You’re probably familiar with making your own zip files if you’ve ever needed to transfer a group of files or if you’re managing your own backups outside of Time Machine. Using the GUI zip tools are easy and user friendly, but if you want some more advanced options with better compression you can turn to the command line to make a tar and gzip archive. The syntax will be the same in Mac OS X as it is in Linux.

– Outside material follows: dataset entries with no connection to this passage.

compound  space group  case  method  remark  mean atomic volume [Å^3/atom]  expt.
LiSbO2  Pmma  +2% biaxial strain in the (001) plane  PET-OMAD-S+D3(BJ) (machine-learned potential)  doubtful: it relaxed to a cell whose proportions differ from the given one's by over 8%  12  -
rhombohedral Sb2Se3  R-3m  -  MACE-MPA-0+D3(BJ) (machine-learned potential)  -  26  Sb2Se3 (Pnma): volume = 26.92 Å³/atom (diffraction)
Sc2GaAlO6  R3  -  PBEsol  -  10  -
ordered W0.75Mo0.25O3  P4/mmm, #123  -2.4% (110) biaxial strain  r²SCAN  -  13  -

Computed values

adsorbed H atom on O-precovered Ru(0001), O precoverage 12.6 × 10¹⁴ cm⁻² (cell cross-section 1.59 nm^2) was studied in optB88-vdW//rev-vdW-DF2 (remark: the same calculation in rev-vdW-DF2 missed its lab check on clean surfaces; the clean surface's cell may differ in width), where its adsorption energy difference from the bare surface (positive if weaker) equals 0.51 eV. Within r2SCAN+rVV10//rev-vdW-DF2, CH3OH adsorbed on Mo(110) in the presence of 1.7 preadsorbed ethylbenzene molecules per nm² (1.75 nm² cell, PhEt: ethylbenzene) (remark: the same calculation in rev-vdW-DF2 missed its lab check on clean surfaces; the search may have missed a lower arrangement of the layer; the clean surface's cell may differ in width) is found to have an adsorption energy difference from the bare surface (positive if weaker) of 0.26 eV.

Creating a Tar GZip Archive Bundle
From the command line (/Applications/Terminal/), use the following syntax:
tar -cvzf tarballname.tar.gz itemtocompress
For example, to compress a directories jpg files only, you’d type:
tar -cvzf jpegarchive.tar.gz /path/to/images/*.jpg
The * is a wildcard here, meaning anything with a .jpg extension will be compressed into the jpegarchive.tar.gz file and nothing else.

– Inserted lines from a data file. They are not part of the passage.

Simulation summary

Calculations on ferroelectric LiNbO3 (R3c) with PET-MAD-S 1.6 (machine-learned potential) yield a V/N of 10.5 Å^3/atom. Measurements on LiNbO3 (R3c) find a volume of 10.62 Å³/atom (293 K, diffraction).

Calculations on a sheet of InTe (two layers, parallel, Te over Te) with DFT-HSE06 yield a calculated E_gap of 1.86 eV.

Calculations on AuAgInSn (Pmm2) (1/1 superlattice) with DFT-PBE yield a density of states within about 0.4 eV of the Fermi energy of 0.335 states/eV per atom.

Calculations on K2ClBr (R-3m) with DFT-PBE yield an E_form of -1.92 eV atom⁻¹.

Calculations on In2GaAlSb2As2 (Pmm2) (2/2 superlattice) with PET-MAD-S 1.6 (machine-learned potential) yield a transverse acoustic velocity vT in polycrystalline form of 2.251 km s⁻¹ and an elastic-constant Debye temperature TD of 244.2 K.

With DFT (LDA), we obtain for a 2D form of cadmium diiodide (2L, parallel, top-layer I over bottom-layer Cd) an IP of 6.35 eV.

Calculations on a 2D form of SnSSe (2L, θ = 180°, Se atop Sn) with PET-MAD-S 1.6+D3(BJ) (machine-learned potential) yield a bilayer E_bind per unit area of 0.284 J m⁻².

With DFT-PBEsol, we obtain for Sn2Si3Ge3 (P21) (2 + 2 superlattice) an E_form of 0.08 eV atom⁻¹.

The resulting .tar.gz file is actually the product of two different things, tar basically just packages a group of files into a single file bundle but doesn’t offer compression on it’s own, thus to compress the tar you’ll want to add the highly effective gzip compression. You can run these as two separate commands if you really want to, but there isn’t much need because the tar command offers the -z flag which lets you automatically gzip the tar file.
Opening .tar.gz Archives
Unpacking the gz and tar files can be done with applications like Pacifist or Unarchiver (free), or by going back to the command line with:
tar -xvf filename.tar
Generally you should untar things into a directory, or the present working directory will be the destination which can get messy quick.